Hayward mayor says kids being endangered at Alameda County foster care center

HAYWARD -- A place that's supposed to be a safe haven for young people in the Alameda County foster care system is being criticized by Hayward's mayor as a dangerous environment where children are vulnerable to sex trafficking and drugs.

Hayward Mayor Mark Salinas says he has been trying for months to get Alameda County to help fix what he describes as very serious issues at the county's assessment center for foster youth.

"Reports of abuse, neglect. We started to get calls for service around assaults and other types of serious calls," said the mayor.

Salinas says the assessment center, which temporarily houses foster youth before they are placed with a foster family, is at an undisclosed location inside Hayward's city limits.

The center is supposed to act as a sort of safe house for children but in recent months, the mayor claims it has become a hotbed for serious criminal activity including sex trafficking.

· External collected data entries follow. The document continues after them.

Learned estimates of DFT results:

We ran ML-DFT (r2SCAN) on Zn₃Ge₈ [Pm-3m] and found that its absorption of a small sphere in water (700 to 1350 nm) is 3.8 μm²/μm³.
When InSi₂AgPd₄ [P-4m2] is calculated with ML-DFT (r2SCAN), the absorption of a small sphere in water (700 to 1350 nm) is 5.8 μm²/μm³.
We ran ML-DFT (r2SCAN) on BaAu3Si2 [C2/m] and found that its absorption of a small sphere in water (700 to 1350 nm) is 5.9 μm²/μm³.
When Sr₂OsZnN [P4/mmm] is calculated with ML-DFT (r2SCAN), the absorption of a small sphere in water (700 to 1350 nm) is 6.5 μm²/μm³.
We ran ML-DFT (r2SCAN) on Sc₂Al₁₂ZnSi₆Ru₃ [P4/mmm] and found that its absorption of a small sphere in water (700 to 1350 nm) is 3.4 μm²/μm³.
We ran ML-DFT (r2SCAN) on Hf₂SbPd₂Pt₂Se [Pmma] and found that its absorption of a small sphere in water (700 to 1350 nm) is 5.0 μm²/μm³.
When Sc₄Co₃ [R-3m] is calculated with ML-DFT (r2SCAN), the absorption of a small sphere in water (700 to 1350 nm) is 4.6 μm²/μm³.
When ThRhPt₄ [Im-3] is calculated with ML-DFT (r2SCAN), the absorption of a small sphere in water (700 to 1350 nm) is 3.9 μm²/μm³.
We ran ML-DFT (r2SCAN) on YSi₃N₄ [Pm-3m] and found that its absorption of a small sphere in water (700 to 1350 nm) is 11 μm²/μm³.
We ran ML-DFT (r2SCAN) on Ca₂Ni₃BeAs₄ [P-4m2] and found that its absorption of a small sphere in water (700 to 1350 nm) is 10 μm²/μm³.
We ran ML-DFT (r2SCAN) on CaPd₃Sn [P4/nmm] and found that its absorption of a small sphere in water (700 to 1350 nm) is 5.3 μm²/μm³.
When AlPtCAu [I-4m2] is calculated with ML-DFT (r2SCAN), the absorption of a small sphere in water (700 to 1350 nm) is 6.0 μm²/μm³.
We ran ML-DFT (r2SCAN) on Nb₆RhIr [Pm-3] and found that its absorption of a small sphere in water (700 to 1350 nm) is 2.7 μm²/μm³.
When MgZrAuAg [Cmme] is calculated with ML-DFT (r2SCAN), the absorption of a small sphere in water (700 to 1350 nm) is 5.9 μm²/μm³.
We ran ML-DFT (r2SCAN) on Cu₆Zn₂C [C2/m] and found that its absorption of a small sphere in water (700 to 1350 nm) is 3.6 μm²/μm³.
We ran ML-DFT (r2SCAN) on PrCo₂Sb₂ [Amm2] and found that its absorption of a small sphere in water (700 to 1350 nm) is 5.9 μm²/μm³.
Approximate values from a learned model for materials that may not exist

a solid solution of strontium in copper at a temperature of 450 K was studied in ML-DFT-r2SCAN, where its intergranular segregation free energy equals -1.99 eV.
a solid solution of zinc in palladium at a temperature of 650 K was studied in ML-DFT-r2SCAN, where its intergranular segregation free energy equals -0.11 eV.
Within ML-DFT-r2SCAN, La in Al at 900 K is found to have an intergranular segregation free energy of -1.78 eV.
Within ML-DFT-r2SCAN, a solid solution of rhodium in copper at a temperature of 450 K is found to have an intergranular segregation free energy of -0.13 eV.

Estimates, from a fitted model

compound | ML-estimated energy gap [eV]
AlZn2AgS4: 3.25
R-3m AgPrS1.8Se0.2: 2.04
Mg0.999Sn0.001Te: 3.60
YbMn2Bi2: 0.18
Cs6Te4Co: 1.98
Pr0.02Dy0.98In3S6: 1.18
HfSb2S6: 1.56
CeSc3SI9O28: 4.07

"There's kids in the center telling girls that if they leave the center and go with their friend, they can go to a better, safer place. And they're coercing into leaving and they're leaving," said Salinas. "And then, as a result, they're getting into cars and they're being taken to other places in the east bay to get prepared for prostitution."

Rebecca Edwards -- the co-founder of Braid Mission, an organization that supports and mentors foster youth -- says incidents like what the mayor is describing are sadly all too common.

"You know people who are pimps and drug dealers, who are recruiting for gangs, know exactly where to find these youth who are vulnerable and who are desperate for somewhere to belong," explained Edwards. 

The mayor argues the main issue is that the county is aware of the incidents, but is doing nothing to stop them. He said the Alameda County Sheriff even pulled deputies from the facility last year and replaced them with a private security firm.

"The private security firm, ill-equipped, under prepared and simply not ready. And [they] weren't ready to handle a population of kids that would go to the center with just an array of very serious, complicated lives," said Mayor Salinas. 

That's why the mayor says he had no choice but to file a lawsuit against the county, accusing them of failing to perform their mandatory duties.

"This could end soon if they just provided a plan to fix it. There's no plan. We haven't received one plan of action to fixing this," said Mayor Salinas.

KPIX reached out to the county for comment, but did not get a response. The Alameda County Sheriff's office did reply, but pointed to an earlier statement from June of this year where the sheriff stated that the decision to remove deputies from the center came partially as a response to "community-based entities" calling to end law enforcement's involved with the center.

Mayor Salinas says the goal of the lawsuit is to get action from the county. He wants the center to be relocated with a new contractor put in charge and county deputies redeployed to run security.